Keeping up with restaurants and tapas bars in Madrid is a full-time job, believe me. I can hardly step out of the door without seeing some new place that seems to have opened overnight. While you have to try one of the traditional red-checked-tablecloths places in the city, there are some great new gourmet tapas bars - or gastrobars as they’re known - often with dishes devised by a Michelin-starred chef.
Madrid took a long time to wake up to delis, sandwich bars and the whole eat-on-the-go thing, but it is getting there now, which makes things a lot easier when you’re a tourist in town and just need a quick bite.
When I’m eating out with friends, we usually share a few starters, even in a smart restaurant, then order a main course each. And we often share desserts too. If I’m having lunch on my own - tragic I know - I normally go for the menú del dia, which is a real bargain for around 10 euros. You usually get three courses with wine, beer, mineral water or a soft drink. The concept is aimed at people who have to get back to work, so the meal is usually served within an hour and won’t mess too much with your sightseeing schedule.

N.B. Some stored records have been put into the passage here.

film of cubic AlAs (100) on tetragonal HfO2 (001); r²SCAN+rVV10 with HSE06 band edges; valence band offset Ev(film) − Ev(substrate): 4.25 eV; conduction band offset Ec(film) − Ec(substrate): -0.0752 eV
film of monoclinic HfS3 (001) on orthorhombic SnS (100); r²SCAN+rVV10 with HSE06 band edges; valence band offset Ev(film) − Ev(substrate): -1.60 eV; conduction band offset Ec(film) − Ec(substrate): -0.888 eV
film of cubic PbS (100) on tetragonal PbTiO3 (210); r²SCAN+rVV10 with HSE06 band edges; valence band offset Ev(film) − Ev(substrate): 1.72 eV; conduction band offset Ec(film) − Ec(substrate): -0.697 eV
film of cubic SrO (100) on cubic SnTe (100); r²SCAN+rVV10 with HSE06 band edges; valence band offset Ev(film) − Ev(substrate): -1.87 eV; conduction band offset Ec(film) − Ec(substrate): 2.65 eV
P4/nmm CaHBr(001) on F-43m ZnSe(110); r²SCAN+rVV10 with HSE06 band edges; valence band offset Ev(film) − Ev(substrate): -1.44 eV; conduction band offset Ec(film) − Ec(substrate): 1.37 eV
film of rhombohedral MgTiO3 (01-12) on palmierite-type Ba3P2O8 (0001); r²SCAN+rVV10 with HSE06 band edges; valence band offset Ev(film) − Ev(substrate): 0.427 eV; conduction band offset Ec(film) − Ec(substrate): -1.36 eV
film of orthorhombic AlInN2 (010) [wurtzite (10-10)] on orthorhombic Si2N2O (110); r²SCAN+rVV10 with HSE06 band edges; valence band offset Ev(film) − Ev(substrate): 1.16 eV; conduction band offset Ec(film) − Ec(substrate): -2.97 eV
film of hexagonal MoTe2 (0001) on tetragonal HfO2 (101); r²SCAN+rVV10 with HSE06 band edges; valence band offset Ev(film) − Ev(substrate): 2.56 eV; conduction band offset Ec(film) − Ec(substrate): -2.54 eV
R-3m Bi2Se3(0001) on I4/mcm KN3(100); r²SCAN+rVV10 with HSE06 band edges; valence band offset Ev(film) − Ev(substrate): 0.482 eV; conduction band offset Ec(film) − Ec(substrate): -4.82 eV
film of trigonal Pr2O2S (01-11) on cubic LiCl (100); r²SCAN+rVV10 with HSE06 band edges (remark: 4f levels left out); valence band offset Ev(film) − Ev(substrate): 1.64 eV; conduction band offset Ec(film) − Ec(substrate): -2.38 eV
film of 4H-CdBr2 (0001) on cubic Si (110), lattice match 3; r²SCAN+rVV10 with HSE06 band edges; valence band offset Ev(film) − Ev(substrate): -2.54 eV; conduction band offset Ec(film) − Ec(substrate): 0.229 eV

* The price bands given in my recommendations are for three courses without wine.
* Lunch in restaurants is usually between 1.30pm and 3.30pm, and dinner from 9.30pm-11.30pm - these are the times the kitchen is open, with the restaurant staying open at least an hour later usually. You can eat outside these times in tapas bars and cafeterias, which are bars with plenty of tables and a good selection of uncomplicated hot food on the menu.

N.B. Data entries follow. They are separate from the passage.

First-principles data

| formula | system | method | remark | shortest bond length Al-Ru [Å] | longest bond length Al-Ru [Å] | shortest bond length Al-Al [Å] | longest bond length Al-Al [Å] | bond length Al-O (to the adsorbate) [Å] |
|---|---|---|---|---|---|---|---|---|
| pristine RuAl(110) | surface Al atom (bonded to 6 Ru and 2 Al, and to O of the adsorbate; level with the adsorbate-free surface's top heavy atom) beside reacted SOCl2 (split into OS (on Al and Ru) and 2 × Cl (on Al and Ru)), surface coverage 1.00 nm⁻² | r2SCAN+rVV10 | other products may be lower | 2.53 | 2.76 | 2.90 | 2.95 | 1.85 |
DFT results

Task: estimate the strained cells' stresses (r²SCAN+rVV10) result for AgCuAsP3 (P21/c) (temperature: 600, bands: hse06, carriers: holes, doping: 19).
Answer: longitudinal modulus M passed to AMSET 142 GPa

Task: estimate the strained cells' stresses (r²SCAN+rVV10) result for Bi4Se3S3 (Pmc21).
Answer: longitudinal modulus M passed to AMSET 58 GPa

Task: estimate the strained cells' stresses (r²SCAN+rVV10) result for SiS (silicon monosulfide) (Cmc21).
Answer: longitudinal modulus M passed to AMSET 61 GPa

Q: What does strained cells' stresses (r²SCAN+rVV10) give for Sc2TeSe2 (Immm)?
A: The longitudinal modulus M passed to AMSET is 91 GPa.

* The word menu in Spanish means a set meal. So remember to ask for la carta.
* It is often surprisingly expensive to eat out in Madrid these days. Starters can easily cost 8-12 euros, and main courses 12-24 euros. Desserts are usually 4-6 euros. House wine is approximately 9-13 euros, and a decent bottle of Rioja or Ribera del Duero is around 18-28 euros.
* Sharing tapas is a great tradition in Madrid and good fun too. Just bear in mind that ham, seafood and cheese can be quite pricey.

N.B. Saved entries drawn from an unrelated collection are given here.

[PBE0] 1T-SnSe₂, Si_{Se} center, 1 out of 18: calculated largest eigenvalue gap in the neighborhood of the Fermi level = 1.182 eV, calculated energy gap between occupied and unoccupied states = 1.182 eV [measured: undoped SnSe2 (1T layered hexagonal (trigonal), P-3m1): band gap 1.0 eV (optical absorption)]
[r²SCAN] Ti₅TaCo₆ (Cmmm), (010) surface plane, 12.5 Å thin film (remark: doubtful): vacuum work function = 4.2 eV
[LDA] W2SSeTe2 (P3m1), neutral S-on-Se antisite, 24-atom cell, from the pure elements (remark: doubtful: it includes the strain energy of another functional's geometry): ΔEf = -0.7 eV
[PBEsol] CaGa4 (P-1): near-Fermi-level density of states (DOS, window half-width ≈ 0.4 eV) = 0.225 states/eV per atom
[r2SCAN+D4+SOC] Al₂BP₂As (I4̄m2): enthalpy of formation = -0.3 eV per atom
[PBEsol] CuPbF6 (R-3), (11-20) surface, 10.8 Å film: surface energy σ = 0.5 J/m2
[MS-PBEl] MgFeIr₂ (Fm3̄m), neutral Ir_{Mg} center, 32-atom supercell, elemental reference states (remark: doubtful: it includes the strain energy of another functional's geometry): ΔEf = 1.5 eV
[SevenNet-0 (machine-learned potential)] Ta₇Mo (I4/mmm) (remark: without LO-TO splitting): highest optical phonon frequency at Γ = 122 1/cm
[r²SCAN] GeSi₇ (P4̄m2), neutral Geᵢ center, 64-atom host supercell, Ge-rich regime (remark: doubtful): ΔEf = 4.3 eV
[LDA] Ba3SrTaNbO9 (P3m1): atomic volume = 15 Å³/atom
[r2SCAN+D3(BJ)] TaNb₂WSe₈ (Pmm2), neutral Oᵢ center, 24-atom supercell (remark: doubtful: the cells may differ in a second way, such as a distortion that only some of them made, so their differences needn't come from the stated change): near-Fermi-level density of states (DOS, window half-width ≈ 0.4 eV) = 0.391 states/eV per atom
[PBEsol] Ti2Te (I4/mmm), (101) surface, 13.0 Å film: surface energy σ = 1.8 J/m2
[MACE-MPA-0+D3(BJ) (machine-learned potential)] Sc₂AgAuSn₂S₈ (Imm2): atomic volume = 22 Å³/atom
[r2SCAN+D3(BJ)] HfZrS₂Se₂ (Cm), 2D sheet, layer count 1: cleavage energy Ecl = 0.3 J/m2
[r2SCAN+D3(BJ)] NbPd6Cu (P4/mmm), neutral Pd vacancy (next to 4 Nb and 8 Pd), 32-atom cell, from the pure elements: ΔEf = 1.9 eV
[LDA] SnGe₁₂Si₃ (Pm), In_{Ge} center (site 12 of 12), 1 out of 24 (remark: doubtful): total spin magnetic moment of the cell = 0.000 μB, largest single-site spin moment (m_max) = 0.000 μB
[PBEsol] NaMg₂AlS₄ (I4̄2m), (100) surface plane, 15.0 Å thin film: surface energy σ = 0.7 J/m2
[optB88-vdW] ZrCo₃B₂ (R3̄m), W_{Zr} center (site 1 of 2), 1 out of 6 (remark: doubtful: it includes the strain energy of another functional's geometry): ΔE_sub = 1.3 eV
[HSE06+D3] HfS₂ (R3̄m): atomic volume = 23 Å³/atom
[rVV10] AgCuS₆ (C2/m): atomic volume = 22 Å³/atom
[r²SCAN] K₂Ag₂TiSe₄ (C222), Ca_{K} center, 1 out of 8: total spin magnetic moment of the cell = 1 μB, largest single-site spin moment (m_max) = 0.383 μB
[r²SCAN] YNiGa2 (Cmcm): enthalpy of formation = -0.7 eV per atom
[r²SCAN] Si₁₁C (P3m1), As_{Si} center (site 4 of 11), x_As = 2.27%: near-Fermi-level density of states (DOS, window half-width ≈ 0.4 eV) = 0.104 states/eV per atom
[r²SCAN] InGaAl₂N₄ (Amm2): length of lattice vector a = 3.218 Å, lattice constant b = 6.457 Å, lattice parameter c = 9.133 Å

* A ración is a larger portion than a tapa, usually a small plate of food.
* If you only want a glass of wine with your meal, ask for una copa de vino tinto/blanco/rosado (red, white, rose). If you’re going to have two each, however, it’s probably cheaper to get a bottle.
* Don’t overtip. Just rounding up to the next euro is fine for coffees, beers and bills under 10 euros – but a lot of locals leave nothing at all. My Spanish friends don’t tend to tip more than 5% for meals, although personally I feel more comfortable leaving a bit more than that.
* ‘Smart casual’ clothes are fine for even the fanciest restaurant.